Research In Morocco For Blood Passage
One of the coolest things about writing a story set in Morocco was that I had to go there to do research for the second book in my trilogy, Blood Passage. Poor me, right? I love to travel, but this trip was especially meaningful because the country is now so intrinsically linked to a story and characters I love. It was a surreal experience imagining my characters running through the souks of Marrakech and sleeping in the Sahara while I was doing those things myself.
My story is about jinn (genies, Djinn) and Morocco has a lot of jinn lore. It seemed like the perfect place to set my book. This was confirmed when my driver to the Sahara, Moustafa, told me personal stories of jinn sightings. What can I say? It’s a magical country. There was no way I could have done this authentically by simply reading and doing Internet research. When you travel to a new country, it gets in your bones.
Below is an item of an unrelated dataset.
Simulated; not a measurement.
{"formula": "Y6Ir2AuTe3", "space_group": "C2/m", "property": "orbital make-up of the electronic states", "method": {"name": "r²SCAN+rVV10, with Löwdin's projections of the states", "program": "our DFT code", "known_error": "In our tests on 61 crystals, our DFT code and VASP agreed within 0.05 eV on a centre and 1 point on a share nine times in ten, but another choice of orbitals often changes a share by 10 to 60% of itself, and typically moves a centre by 0.1 eV, or by 0.3 for an early metal's d and 0.7 for a metal's p."}, "notes": ["Our DFT code projects the states on free atoms' orbitals, made orthogonal by Löwdin's method, and our own script averages over energy, so counts and shares are approximate.", "A shell's centre is the mean energy of the middle 80% of its filled states, over all its element's atoms, and its marks are the means around their 10% and 90% points. Its count includes its share of the bonds, so a formally empty shell has one too.", "Energies are from the Fermi level, and states are counted down to −12 eV, or −17 for Y 4d, Te 5s and Te 5p. A shell may have gaps between its marks, so its centre is a mean and needn't be a level. Weight in a distant band can pull a mark far out, and the centre too.", "Densities of states are of both spins, and are converged to about 5%, except beside narrow peaks and in dips. Those at the Fermi level are averaged over about 0.1 eV, so beside a steep edge they take in its tail.", "The rest of the states lies in shells that aren't named, such as most elements' outer s, or in no orbital, as between the atoms. Most metals' empty p shells aren't projected on, so their neighbours' counts and shares take in part of that weight.", "The d shell of Y is wide enough to take in part of the neighbours' states, so its weight in the filled states and at the Fermi level can be too high.", "These states are calculated without spin–orbit coupling, which would split Au 5d, Ir 5d and Te 5p."], "structure": {"cell": {"a": 7.186, "b": 12.437, "c": 7.597, "beta": 108.3}, "sites": [["Y", "4i", 0.2847, 0, 0.7919], ["Y", "8j", 0.2486, 0.1772, 0.2131], ["Ir", "4g", 0, 0.3322, 0], ["Au", "2a", 0, 0, 0], ["Te", "2d", 0, 0.5, 0.5], ["Te", "4h", 0, 0.16, 0.5]], "relaxed_in": "r²SCAN+rVV10", "starting_structure": "a calculated one from the Alexandria database"}, "values": {"filled_shells": {"Y 4d": {"electrons_per_atom": 2.0, "centre_eV": -2.72, "lower_mark_eV": -6.0, "upper_mark_eV": -0.3}, "Ir 5d": {"electrons_per_atom": 8.2, "centre_eV": -2.54, "lower_mark_eV": -3.2, "upper_mark_eV": -2.0}, "Au 5d": {"electrons_per_atom": 9.6, "centre_eV": -5.28, "lower_mark_eV": -5.4, "upper_mark_eV": -4.8}, "Te 5s": {"electrons_per_atom": 1.7, "centre_eV": -11.77, "lower_mark_eV": -12.1, "upper_mark_eV": -10.7}, "Te 5p": {"electrons_per_atom": 4.6, "centre_eV": -3.34, "lower_mark_eV": -4.8, "upper_mark_eV": -1.9}}, "states_at_the_fermi_level_per_eV_per_atom": 0.45, "mean_states_per_eV_per_atom_in_ranges_from_the_fermi_level": {"−1.5 to 0 eV": 0.28, "−0.3 to 0 eV": 0.53, "0 to 0.3 eV": 0.54, "0 to 1.5 eV": 0.64}, "shares_at_the_fermi_level_percent": {"Y 4d": 66, "Te 5p": 6, "Ir 5d": 3, "Te 5s": 1, "the rest": 23}, "states_at_the_fermi_level_per_eV_per_atom_of_its_element": {"Y 4d": 0.59, "Ir 5d": 0.091, "Au 5d": 0.022, "Te 5s": 0.016, "Te 5p": 0.11}}, "ground_state": {"method": "r²SCAN+rVV10", "program": "our DFT code", "energy_above_hull_meV_per_atom": 72, "magnetic_order": "none"}, "notes_on_the_results": {"notes": ["Within 1.5 eV of the Fermi level the density of states, per eV and atom and averaged over about 0.1 eV, is highest (1.03) at +1.20 eV. Within 1.5 eV of the Fermi level it is lowest (0.045) at −1.30 eV."]}, "run_times": {"this_property": ["Our DFT code, r²SCAN+rVV10 single point with density of states (12 atoms, 180 k-points, 1,089-point k-mesh for the density of states): 61 s on 16 vCPUs (AMD EPYC)."]}}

My favorite scenes of the book are set in places that were magical to me: the Sahara, riads (Moroccan guesthouses), the souks. I have a lot of favorite scenes that take place in a cave, too. For that, I travelled to Virginia, which, while I was in the cave, was just as exotic as Morocco.
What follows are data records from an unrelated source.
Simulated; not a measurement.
{"formula": "Pd2InGa5", "space_group": "Immm", "property": "electric field gradients and quadrupole couplings", "method": {"name": "r²SCAN", "program": "our DFT code", "known_error": "In our tests on 74 crystals, 83 quadrupole couplings of various elements lay typically 10% from the measured ones, and within 25% four times in five, though small ones can be far off."}, "notes": ["The gradients are for atoms at rest. Vzz is the tensor's principal value of largest size. A coupling is the size of eQVzz/h, for the isotope's tabulated quadrupole moment Q (Stone, IAEA, INDC(NDS)-0833, 2021). A site's number counts its element's sites in the structure's order.", "Spin–orbit coupling is left out, which can move the gradients at and beside In. In our tests it moved some heavy elements' by next to nothing, and Bi's in Bi₂Se₃ by over half.", "The gradient at Pd is what is left of large parts that cancel. In our repeats of gradients over 0.3 × 10²¹ V/m² that passed our other checks, our DFT code's and VASP's sizes differed by over a quarter at 3 of 36 sites of Pd and 12 of 55 of Pt."], "caution": "Some of these results are doubtful; see the notes after them.", "values": {"sites": {"Pd": {"Vzz_1e21_V_per_m2": -4.45, "asymmetry": 0.6, "isotope": "105Pd", "quadrupole_coupling_size_MHz": 71.0, "highest_NQR_line_MHz": 20.1}, "In": {"Vzz_1e21_V_per_m2": 21.8, "asymmetry": 0.24, "isotope": "115In", "quadrupole_coupling_size_MHz": 407, "highest_NQR_line_MHz": 67.6}, "Ga1": {"Vzz_1e21_V_per_m2": -9.22, "asymmetry": 0.23, "Vzz_axis": "along c (towards a neighbouring Pd)", "isotope": "69Ga", "quadrupole_coupling_size_MHz": 38.1, "highest_NQR_line_MHz": 19.2}, "Ga2": {"Vzz_1e21_V_per_m2": -4.06, "asymmetry": 0.04, "Vzz_axis": "towards a neighbouring Pd", "isotope": "69Ga", "quadrupole_coupling_size_MHz": 16.8, "highest_NQR_line_MHz": 8.39}}}, "structure": {"cell": {"a": 3.743, "b": 8.148, "c": 9.154}, "sites": [["Pd", "4i", 0, 0, 0.2262], ["In", "2b", 0, 0.5, 0.5], ["Ga", "2c", 0.5, 0.5, 0], ["Ga", "8l", 0, 0.3089, 0.15]], "relaxed_in": "r²SCAN", "starting_structure": "a calculated one from the Alexandria database"}, "ground_state": {"method": "r²SCAN", "program": "our DFT code", "energy_above_hull_meV_per_atom": 60, "magnetic_order": "none"}, "notes_on_the_results": {"notes": ["By Löwdin's projections, Ga1's p orbital along the axis of Vzz holds 0.81 electrons, and the two across it 0.63 each on average; Ga2's p orbital along the axis of Vzz holds 0.73 electrons, and the two across it 0.65 each on average. These counts move charge from anions to cations, so they compare only between sites with like neighbours, and to about 0.03 electron. In our tests an imbalance of under 0.2 electron followed the gradient poorly.", "At Pd and In, a coarser mesh of k-points may change the gradient by up to a quarter, or by 0.04 × 10²¹ V/m² where it is small."]}, "run_times": {"this_property": ["Our DFT code, r²SCAN single point with electric field gradients, 2 runs (8 atoms): 16 s (1,536 k-points) and 26 s (3,000 k-points) on 16 vCPUs (AMD EPYC).", "Our DFT code, r²SCAN single point (8 atoms, 640 k-points): 34 s on 4 vCPUs (AMD EPYC).", "Together these used 13 vCPU-minutes."]}}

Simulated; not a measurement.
{"formula": "K2VO2F3", "space_group": "Pnma", "property": "orbital make-up of the electronic states", "method": {"name": "r²SCAN, with Löwdin's projections of the states", "program": "our DFT code", "known_error": "In our tests on 61 crystals, our DFT code and VASP agreed within 0.05 eV on a centre and 1 point on a share nine times in ten, but another choice of orbitals often changes a share by 10 to 60% of itself, and typically moves a centre by 0.1 eV, or by 0.3 for an early metal's d and 0.7 for a metal's p."}, "notes": ["Our DFT code projects the states on free atoms' orbitals, made orthogonal by Löwdin's method, and our own script averages over energy, so counts and shares are approximate.", "A shell's centre is the mean energy of the middle 80% of its filled states, over all its element's atoms, and its marks are the means around their 10% and 90% points. Its count includes its share of the bonds, so a formally empty shell has one too.", "What a shell has below the lowest energy that is counted, as in the 2s bands of N, O and F, is left out, so its count can be short.", "Energies are from the valence-band top, and states are counted down to −12 eV, or −17 for K 3p. A shell may have gaps between its marks, so its centre is a mean and needn't be a level. Weight in a distant band can pull a mark far out, and the centre too.", "The shares of the highest filled and the lowest empty state are means over any states that are degenerate with them. Those within 0.3 eV can differ, since a flatter band nearby can outweigh that state.", "The rest of the states lies in shells that aren't named, such as most elements' outer s, or in no orbital, as between the atoms. Most metals' empty p shells aren't projected on, so their neighbours' counts and shares take in part of that weight.", "The remaining notes are on the crystal's structure and ground state.", "In a chromate or an alkali metal's vanadate, the gap in r²SCAN can be too wide, as four were by 15 to 23% in our tests."], "values": {"filled_shells": {"K 3p": {"electrons_per_atom": 6.0, "centre_eV": -10.93, "lower_mark_eV": -11.1, "upper_mark_eV": -10.8}, "V 3d": {"electrons_per_atom": 2.9, "centre_eV": -3.18, "lower_mark_eV": -4.4, "upper_mark_eV": -1.4}, "O 2p": {"electrons_per_atom": 4.7, "centre_eV": -1.74, "lower_mark_eV": -3.4, "upper_mark_eV": -0.3}, "F 2p": {"electrons_per_atom": 5.7, "centre_eV": -3.06, "lower_mark_eV": -4.4, "upper_mark_eV": -1.5}}, "shares_within_0.3_eV_of_the_valence_band_top_percent": {"O 2p": 88, "F 2p": 10, "the rest": 1}, "shares_within_0.3_eV_of_the_conduction_band_bottom_percent": {"V 3d": 71, "O 2p": 18, "F 2p": 7, "the rest": 4}, "shares_of_the_highest_filled_state_percent": {"O 2p": 89, "F 2p": 10, "the rest": 1}, "shares_of_the_lowest_empty_state_percent": {"V 3d": 73, "O 2p": 15, "F 2p": 7, "the rest": 6}}, "structure": {"cell": {"a": 7.301, "b": 5.643, "c": 11.335}, "sites": [["K", "4c", 0.0273, 0.25, 0.2147], ["K", "4c", 0.3128, 0.25, 0.9113], ["V", "4c", 0.2973, 0.25, 0.5713], ["O", "8d", 0.1758, 0.0226, 0.6137], ["F", "4a", 0, 0, 0], ["F", "4c", 0.2273, 0.25, 0.4105], ["F", "4c", 0.4677, 0.25, 0.6934]], "relaxed_in": "r²SCAN", "starting_structure": "a calculated one from the Materials Project"}, "ground_state": {"method": "r²SCAN", "program": "our DFT code", "energy_above_hull_meV_per_atom": 0, "magnetic_order": "none"}, "notes_on_the_results": {"notes": ["The highest energy at which K 3p holds most of the states is −10.77 eV, and the next band begins 6.10 eV above that."]}, "run_times": {"this_property": ["Our DFT code, r²SCAN single point with density of states (32 atoms, 60 k-points, 400-point k-mesh for the density of states): 66 s on 16 vCPUs (AMD EPYC)."]}}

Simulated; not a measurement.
{"formula": "La3Ru2Sn7", "space_group": "Cmmm", "property": "Mössbauer parameters", "of": {"nucleus": "99Ru"}, "method": {"name": "r²SCAN", "program": "dft", "known_error": "In our tests its isomer shifts missed 11 measured ones by 0.06 mm/s on average, of a range of 1.9."}, "notes": ["The parameters are for atoms at rest. Velocities are for the γ ray of 89.4 keV. The coupling is eQVzz, for the excited level's tabulated quadrupole moment Q of +231 mb (Stone, IAEA, INDC(NDS)-0833, 2021).", "The isomer shift is against Ru metal, from the density at the nucleus by a straight line that is fitted to the measured shifts of 11 sites. Four of those are complex ions, which we calculated in salts of our own choice. We haven't compared this nucleus's calculated couplings with measured ones.", "Spin–orbit coupling is left out, which can move the gradients at and beside Sn. In our tests it moved some heavy elements' by next to nothing, and Bi's in Bi₂Se₃ by over half."], "structure": {"cell": {"a": 4.722, "b": 27.978, "c": 4.711}, "sites": [["La", "2a", 0, 0, 0], ["La", "4j", 0, 0.3169, 0.5], ["Ru", "4i", 0, 0.1267, 0], ["Sn", "2c", 0.5, 0, 0.5], ["Sn", "4i", 0, 0.2187, 0], ["Sn", "4i", 0, 0.4126, 0], ["Sn", "4j", 0, 0.0874, 0.5]], "relaxed_in": "r²SCAN", "starting_structure": "a calculated one from the Alexandria database"}, "values": {"sites": {"Ru": {"isomer_shift_mm_per_s": -0.5, "quadrupole_coupling_mm_per_s": -0.18, "Vzz_1e21_V_per_m2": -2.29, "asymmetry": 0.17, "Vzz_axis": "along b (towards a neighbouring Sn)"}}}, "ground_state": {"method": "r²SCAN", "program": "dft", "energy_above_hull_meV_per_atom": 20, "magnetic_order": "none"}, "notes_on_the_results": {"notes": ["By Löwdin's projections, Ru's d orbitals hold 7.61 electrons, and dxy + dx²−y² − (dxz + dyz)/2 − dz² is −0.09, with z along the axis of Vzz. These counts move charge from anions to cations, so they compare only between sites with like neighbours, and to about 0.03 electron. A positive imbalance makes Vzz more positive, but uneven p orbitals, which aren't counted, often outweigh it.", "The remaining notes are on the crystal's structure and ground state.", "The crystal's relaxation began in space group P2/m with 12 atoms in the primitive cell, and ended within 0.03 Å of the higher symmetry of space group Cmmm."]}, "run_times": {"this_property": ["r²SCAN single point with electric field gradients, 2 runs (12 atoms): 17 s (324 k-points) and 31 s (672 k-points) on 16 vCPUs (AMD EPYC).", "r²SCAN single point (12 atoms, 324 k-points): 22 s on 16 vCPUs (AMD EPYC).", "Together these used 19 vCPU-minutes."]}}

One of the greatest advantages of travelling to the set of your novel is that, while there, the story will begin to take shape out of its natural surroundings. Before I went to Morocco, I was banging my head against my desk, stuck on the plot, the setting, the characters. It was a nightmare. But as soon as I got back from Morocco, the story flowed out of me. That’s not to say it was easy by any means, but the creative blocks had been eliminated. I think this is, in large part, due to the sensory details of Morocco. I could hear the call to prayer in Marrakech or the way the sand blows against a tent in the Sahara (you should put that on your bucket list: it is the single coolest thing I’ve ever done). I could smell the food, see the women who did henna in the Djemaa el-Fna, the main square in Marrakech. To me, Morocco had become a real, living breathing entity.